PASSAGE SHOWN
Economic PolicyEconomy

Trump Begins Tackling Tax Reform

President Donald Trump began his push for tax reform with a speech in Missouri earlier today.

Trump said the four principles of his tax reform plan would be:

  • We need a tax code that is simple, fair, and easy to understand. This means getting rid of the loopholes and complexity that primarily benefit the wealthiest Americans and special interests.

  • We need a competitive tax code that creates more jobs and higher wages for Americans.  It’s time to give American workers the pay raise that they’ve been looking for many, many years.

  • We need tax relief for middle-class families. We will lower taxes for middle-income Americans so they can keep more of their hard-earned paychecks.

  • We want to bring back trillions of dollars in wealth that’s parked overseas. By making it less punitive for companies to bring back this money, and by making the process far less bureaucratic and difficult, we can return trillions and trillions of dollars to our economy and spur billions of dollars in new investments in our struggling communities and throughout our nation.

Trump said the United States’s tax competitiveness has fallen behind other developed countries since Reagan’s tax reform plan in 1986.

Trump said:

In 1986, Ronald Reagan led the world by cutting our corporate tax rate to 34 percent.  That was below the average rate for developed countries at the time.

 Everybody thought that was a monumental thing that happened.  But then, under this pro-America system, our economy boomed.  It just went beautifully — right through the roof.  The middle class thrived and median family income increased.

Other countries saw the success.  They looked at us.  They saw — what is America doing?  What’s happening with the United States?  And they acted very swiftly by cutting their taxes lower, and lower, and lower, and reforming their tax systems to be far more competitive than ours.
Over the past 30 years, the average business tax rate among developed nations fell from 45 percent to less than 24 percent.  And some countries have an unbelievably low tax, including, by the way, China and some others that are highly competitive, and really doing very well against us.  They are taking us, frankly, to the cleaners.  So we must — we have no choice — we must lower our taxes.

All four members of Arkansas’s House delegation stated earlier this month that they support reforming the nation’s tax code.

President Trump’s focus on reforming the federal tax code is welcome; more than three decades have elapsed since major improvements have been made in it — although just about every year since 1986, it has become more complex and convoluted. If President Trump could lead Congress to major tax reform, it would be an extraordinary — and praiseworthy — policy achievement.

WHAT THE TASK REQUIRES
According to the article on tax reform, in which state did President Trump give the speech that began his push for it?

DATA RECORDS
compound & space group & system & functional & remark & result \\
\hline
LiAlSe2O8 & C2/m & - & r2SCAN+D3(BJ) & - & ⟨ε_∞⟩ 2.901; directionally averaged long-wavelength refractive index 1.703 \\
GeS₂Se₆Sn₃ & P3m1 & [1-100] axis strained uniaxially by -2.4% & HSE06+D3(BJ) & - & calculated band gap E_g 0.47 eV \\
C₃Ca₃Se & P-6m2 & -2.25% uniaxial deformation along [0001], cell otherwise fixed & r²SCAN & without LO-TO splitting & highest phonon wavenumber at q = 0 (without LO–TO splitting) 1748 cm⁻¹ \\
Mo₂P₃ & P-6m2 & (0001) biaxial strain, ε = +1.5% & HISS & without LO-TO splitting & highest phonon wavenumber at q = 0 (without LO–TO splitting) 606 cm⁻¹ \\
Al₃As₂P & Pmm2 & - & GGA-PBEsol & - & heat of formation -0.48 eV per atom \\
Ti4AuIn3 & P4/mmm & - & vdW-DF2 & - & electronic DOS in a window of about ±0.2 eV centered on the Fermi energy 1.022 states/eV per atom \\
Mo₂NiRu & I4/mmm & - & revTPSS & - & mean atomic volume 13.7 Å^3/atom \\
SrYZn₂ & Fm-3m & - & PET-OMat-S (machine-learned potential) & without LO-TO splitting & highest phonon wavenumber at q = 0 (without LO–TO splitting) 142 cm⁻¹ \\
Al₂Se₂Te & I4₁md & [100] axis strained uniaxially by -3% & r²SCAN & - & min. optical phonon freq. at Γ (imag. as negative) 51.60 cm⁻¹; ⟨ε_∞⟩ 5.412; directionally averaged long-wavelength refractive index 2.326 \\
Au₂GeZn & Fm-3m & - & SOGGA & without LO-TO splitting & highest phonon wavenumber at q = 0 (without LO–TO splitting) 122 cm⁻¹ \\
WC-type tungsten mononitride & - & (10-10) biaxial strain, ε = -1% & r2SCAN+SOC & - & electronic DOS in a window of about ±0.2 eV centered on the Fermi energy 0.499 states/eV per atom; ⟨v_F⟩ 6.946 10⁵ m/s \\
WRuCoNi & Pmmm & +1% biaxial strain in the (001) plane & r2SCAN+rVV10 & - & electronic DOS in a window of about ±0.2 eV centered on the Fermi energy 0.625 states/eV per atom; ⟨v_F⟩ 3.581 10⁵ m/s; DOS spin polarization near E_F 23.19 %; highest spin magnetic moment among all atomic sites 1.227 Bohr magnetons; energy difference ΔE with respect to the unstrained lattice 3.592 meV per atom; ⟨σ_∥⟩ (tension positive) 4.221 GPa \\
Hf₂OSn₂ & P4/mmm & - & GGA-PBEsol & - & heat of formation -0.77 eV per atom \\
CuNb & P6₃/mmc & - & PET-MAD-S 1.6 (machine-learned potential) & doubtful: it relaxed to a cell whose proportions differ from the given one's by over 8%; without LO-TO splitting & highest phonon wavenumber at q = 0 (without LO–TO splitting) 239 cm⁻¹ \\
CsLiMgTe2 & I-4m2 & - & PET-MAD-S 1.6+D3(BJ) (machine-learned potential) & without LO-TO splitting & highest phonon wavenumber at q = 0 (without LO–TO splitting) 319 cm⁻¹ \\
PtRh₅ & P4/mmm & fixed Pd₅Pt cell & DFT-LDA & - & calculated band gap E_g 0.00 eV \\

Simulation summary

Formula & Symmetry & Functional & Result \\
\hline
sodium nickel zirconium sulfide (Na$_{2}$Ni$_{2}$ZrS$_{4}$) & P-1, no. 2 & r2SCAN & hole effective mass at 19° from the b axis 0.30 m_e; hole mass 4° off the a-axis 3.5 m_e \\
Pd6GaGe & P4/mmm & r2SCAN & ε$_{2}$ at 3 eV excluding the intraband (Drude) term 16; ε$_{2}$ at 5 eV excluding the intraband (Drude) term 5.2 \\
Ba$_{5}$Zn intermetallic & P4/mmm, no. 123 & r2SCAN & average QTAIM atomic volume of Ba 56.9 Å^3; average QTAIM atomic volume of Zn 46.4 Å^3 \\
Sr$_{2}$Mg$_{5}$Ga$_{3}$ intermetallic & P-4m2, no. 115 & r2SCAN & ε$_{2}$ at 0.5 eV excluding the intraband (Drude) term 36; ε$_{2}$ at 0.75 eV excluding the intraband (Drude) term 26; ε$_{2}$ at 1 eV excluding the intraband (Drude) term 25; ε$_{2}$ at 1.25 eV excluding the intraband (Drude) term 16; ε$_{2}$ at 1.5 eV excluding the intraband (Drude) term 26; ε$_{2}$ at 2 eV excluding the intraband (Drude) term 23 \\
SrAu$_{2}$Bi$_{2}$ intermetallic & I4/mmm, no. 139 & r²SCAN+rVV10 & absolute value of the nuclear quadrupole coupling constant of bismuth 396 MHz; highest NQR transition frequency for Bi 66.0 MHz \\
HfCuZnSn intermetallic & Pmmm, no. 47 & r2SCAN & color coordinate L* 77; CIE a* -2; CIE b* 0.00; CIELAB chroma 2 \\
Mg$_{3}$Au$_{5}$ intermetallic & P4/mmm, no. 123 & r2SCAN & Fermi-level DOS including spin-orbit effects 0.28 per eV per atom \\
Cu$_{2}$Ge(PO$_{4}$)$_{2}$(OH)$_{2}$·4H$_{2}$O & P2$_{1}$/c, no. 14 & r2SCAN & pressure derivative of the band gap -54.8 meV/GPa; calculated band-gap deformation potential dE_g/d ln V 1.84 eV; calculated hydrostatic deformation potential of the lowest direct gap (dE/d ln V) 1.87 eV; relative change in magnetic moment per unit volumetric strain, (dM/M)/(dV/V) 0.04; bulk modulus 33.6 GPa \\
Computed values

Q: What does r2SCAN+rVV10 give for N2S4O2 (space group P-1)?
A: The incompressibility is 12 GPa.

Task: estimate the r2SCAN result for MoTc₂P₁₂ (space group C2/c, #15).
Answer: net spin moment 0.00 μB/atom

Q: What does r2SCAN give for Sc₂Ni₂Ge₃ (space group Cmcm, #63)?
A: The rigidity modulus is 77 GPa and the Young's modulus (Y) is 192 GPa.

Q: What does r2SCAN give for interstitial P in Hf8C2O (space group C2/m)?
A: The P binding energy (one added atom) is 1.23 eV, the volume change on inserting one P atom is 13.9 Å3 and the net spin moment change of the simulation cell after inserting one phosphorus atom is 0.00 μB.

Task: estimate the r2SCAN result for Hf₃ZnN(130) surface (space group Cmcm, #63).
Answer: r2SCAN-calculated energy of nondissociative adsorption of H₂ -0.39 eV

Q: What does r2SCAN give for Mg₈Hg₃OsS₁₂ (space group P1, #1)?
A: The atomic volume is 23.1 A^3/atom.

Q: What does G0W0@r2SCAN give for Y3InO6 (space group Ia-3) (against: water)?
A: The calculated G₀W₀ quasiparticle band gap is 4.52 eV.
Measurements on Y1.5In0.5O3 (alloy, Ia-3) find a band gap of 4.7 eV (film, UV-vis transmission).

Q: What does r2SCAN+rVV10 give for La₅Ga₂Bi(112) surface (space group I4/mcm, #140)?
A: The work function φ is 2.65 eV.

Task: estimate the r2SCAN+U result for orthorhombic scandium molybdate.
Answer: E_form -2.57 eV per atom

Task: estimate the HSE06 result for CdBe₂Se₃ (space group Fdd2, #43).
Answer: calculated smallest direct band-gap energy E_g,dir 3.34 eV and calculated band gap including spin-orbit coupling 3.23 eV

Task: estimate the r2SCAN+rVV10 result for Ag₂CdSnTe₂Se₂ (space group Fmm2, #42).
Answer: calculated density 5.89 g/cm³, energy relative to competing phases 49 meV per atom and atomization energy per atom 2.98 eV per atom

Q: What does vdW-DF-cx give for BiInTe (space group P3̄m1, #164)?
A: The E_form is -0.14 eV per atom.

Q: What does r2SCAN+rVV10 give for BaSn₂P₂ (space group R3̄m, #166)?
A: The calculated band gap is 0.43 eV.

Q: What does r2SCAN give for SrLaPt8B2 (space group P6/mmm)?
A: The calculated band gap is 0.00 eV.

Q: What does r2SCAN give for Ag₈BiCd₁₆Ga₇S₃₂(010) surface (space group Cm, #8)?
A: The surface energy is 0.38 J m-2.

Q: What does r2SCAN, with faces that a learned potential relaxed and DFT didn't give for Hf₅Al₃N (space group P6₃/mcm, #193)?
A: The E_f (5 nm NP, from slabs relaxed by MLIP, not DFT) is -0.453 eV per atom.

Simulation summary

Q: What does PBEsol give for SrBiO2Br (P21/m)?
A: The formation energy is -2.02 eV/atom.

Q: What does optB88-vdW give for tetragonal Ga2YLa (P4/mmm) (remark: doubtful: it includes the strain energy of another functional's geometry)?
A: The formation energy is -0.61 eV/atom.

Q: What does HSE06 give for hexagonal Ga2IrBa (P63/mmc) (remark: doubtful: it includes the strain energy of another functional's geometry)?
A: The formation energy is -0.57 eV/atom.

Q: What does SCAN give for Sc5SiS4 (I4/m) (remark: doubtful: it includes the strain energy of another functional's geometry)?
A: The formation energy is -1.89 eV/atom.

Q: What does PBEsol give for La2Pd2Au3 (C2/m)?
A: The formation energy is -0.76 eV/atom.

Q: What does r2SCAN give for hexagonal Fe6Ge2P (P-62m)?
A: The formation energy is -0.11 eV/atom.

Q: What does PBEsol give for tetragonal ordered Pd3PtZn1.5Cd0.5 (I4mm)?
A: The formation energy is -0.36 eV/atom.

Q: What does HSE06 give for cubic IrMoTaTi (F-43m) (remark: doubtful: it includes the strain energy of another functional's geometry)?
A: The formation energy is -0.73 eV/atom.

CaMg15Sn16O48 in R3 by r2SCANh -> computed E_gap 4.47 eV
hR24-WB3 in R-3m by r2SCAN+rVV10 -> crystallographic density Dx 9.86 g cm⁻³, formation energy ΔEcp relative to the most competing phases -15 meV per atom, cohesive energy per atom 7.13 eV per atom, D(EF) 0.09 per eV per atom
polar orthorhombic ZrO2 by SCAN -> V/N 11.4 Å^3/atom [measured: volume 11.28 Å³/atom (diffraction)]
orthorhombic GaRuO4 in No. 65 by r²SCAN -> maximum local magnetic moment 1.51 Bohr magnetons, net magnetization 0.00 T, abs((N_↑ − N_↓)/(N_↑ + N_↓)) at EF 0.00 %, E(lowest non-FM order) − E(FM) -31 meV per magnetic atom
cubic GdMn3V4O12 in No. 204 by HSE06 -> maximum local magnetic moment 6.98 Bohr magnetons, net magnetization 1.54 T
tetragonal Al32Ge16Te15Se in No. 81 by HSEsol -> computed E_gap 1.54 eV
orthorhombic Ca2AlGe2 in No. 71 by r²SCAN -> crystallographic density Dx 3.67 g cm⁻³, cohesive energy per atom 3.66 eV per atom, D(EF) 0.405 per eV per atom
cubic TiZn in No. 227 by r²SCAN -> E_form of the lowest-energy stoichiometric antisite pair 1.00 eV
triclinic SrCa3La2Sb2O12 in No. 1 by HSE06 -> computed smallest direct gap 6.01 eV, computed fundamental gap including spin–orbit effects 5.77 eV
Be2C in Fm-3m, (111) surface by r2SCAN+rVV10 -> ionization potential 3.54 eV
coesite (SiO2) in C2/c by r²SCAN -> heat of formation -3.01 eV per atom [measured: formation enthalpy -216.4 kcal/mol (coesite)]
triclinic Y16CrMo15O48 in No. 2 by r2SCAN+U -> modulus of rigidity (G) 73 GPa, Young modulus 193 GPa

Ba<sub>2</sub>AgAu<sub>3</sub>Ge<sub>4</sub> [P-4m2] by r2SCAN -> resistivity times mean free path along worst axis 34.9 ×10⁻¹⁶ Ω m²
ZrPd<sub>4</sub>Zn<sub>2</sub>Ga [P4/mmm] by r2SCAN -> resistivity times mean free path along worst axis 16.8 ×10⁻¹⁶ Ω m²
Zn<sub>13</sub>Al<sub>3</sub> [Amm2] by r2SCAN -> resistivity times mean free path along worst axis 13.1 ×10⁻¹⁶ Ω m²
Y<sub>8</sub>PtSe<sub>3</sub>S<sub>4</sub> [R-3m] by r2SCAN -> resistivity times mean free path along worst axis 44.8 ×10⁻¹⁶ Ω m²
La<sub>2</sub>IrTe [R-3m] by r2SCAN+rVV10 -> resistivity times mean free path along worst axis 21.0 ×10⁻¹⁶ Ω m²
MgMnAlS4 [Imma] by r2SCAN -> resistivity times mean free path along worst axis 77.8 ×10⁻¹⁶ Ω m², spin polarisation of current 100 %
AgNTi₃ [Cmcm, No. 63] by r2SCAN -> resistivity times mean free path along worst axis 23.1 ×10⁻¹⁶ Ω m²
TaNb<sub>2</sub>Ge<sub>6</sub> [C222] by r2SCAN -> resistivity times mean free path along worst axis 18.8 ×10⁻¹⁶ Ω m²
hexagonal Mn3Ge [P63/mmc] by r2SCAN -> resistivity times mean free path along worst axis 17.2 ×10⁻¹⁶ Ω m², spin polarisation of current -27 %
PuAu<sub>2</sub>Zn<sub>3</sub> [P6/mmm] by r2SCAN -> resistivity times mean free path along worst axis 15.4 ×10⁻¹⁶ Ω m², spin polarisation of current -61 %
La<sub>3</sub>Cu<sub>2</sub>Ga<sub>9</sub> [Immm] by r2SCAN -> resistivity times mean free path along worst axis 24.0 ×10⁻¹⁶ Ω m²
PaTc2Al [P4/mmm] by r2SCAN -> resistivity times mean free path along worst axis 10.3 ×10⁻¹⁶ Ω m²
CaSc4Al5 [P4/mmm] by r2SCAN -> resistivity times mean free path along worst axis 60.4 ×10⁻¹⁶ Ω m²
ScMgGe<sub>2</sub> [P4/mmm] by r2SCAN -> resistivity times mean free path along worst axis 12.8 ×10⁻¹⁶ Ω m²
La<sub>3</sub>IrSn<sub>2</sub> [Pnma] by r2SCAN -> resistivity times mean free path along worst axis 293 ×10⁻¹⁶ Ω m²
Sr<sub>3</sub>Pd<sub>2</sub>Ag<sub>7</sub> [R-3m] by r2SCAN -> resistivity times mean free path along worst axis 17.1 ×10⁻¹⁶ Ω m²
Ba<sub>4</sub>Nb<sub>14</sub>O<sub>23</sub> [Cmmm] by r2SCAN -> resistivity times mean free path along worst axis 94.6 ×10⁻¹⁶ Ω m²
V6Cr2Ga [C2/m] by r2SCAN -> resistivity times mean free path along worst axis 25.9 ×10⁻¹⁶ Ω m²
YNi<sub>2</sub>Si<sub>2</sub> [P4/nmm] by r2SCAN -> resistivity times mean free path along worst axis 17.0 ×10⁻¹⁶ Ω m²
TaCuGa [I4/mmm] by r2SCAN -> resistivity times mean free path along worst axis 15.5 ×10⁻¹⁶ Ω m²
NiZnGa<sub>2</sub> [Cmcm] by r2SCAN -> resistivity times mean free path along worst axis 15.6 ×10⁻¹⁶ Ω m²
BaIrGa<sub>4</sub> [Pmma] by r2SCAN -> resistivity times mean free path along worst axis 31.0 ×10⁻¹⁶ Ω m²
VRh<sub>6</sub>Pd [P4/mmm] by r2SCAN -> resistivity times mean free path along worst axis 8.19 ×10⁻¹⁶ Ω m²
Sc<sub>6</sub>PS<sub>3</sub> [P2<sub>1</sub>/m] by r2SCAN -> resistivity times mean free path along worst axis 43.7 ×10⁻¹⁶ Ω m²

Calculated properties

We ran scalar-relativistic r2SCAN on a two-atom system of uncharged Cr and Ni in free space (for the lowest state found, signed by the polarity of the nickel end) and found that its dipole moment at a separation of 0.25 Å is -0.55 D, its dipole moment at a separation of 0.3 Å is 0.41 D, its dipole moment at a separation of 0.35 Å is -1.77 D, its dipole moment at a separation of 0.4 Å is -2.87 D, its dipole moment at a separation of 0.45 Å is -2.40 D and its dipole moment at a separation of 0.5 Å is -2.58 D.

WRITTEN REPLY
Missouri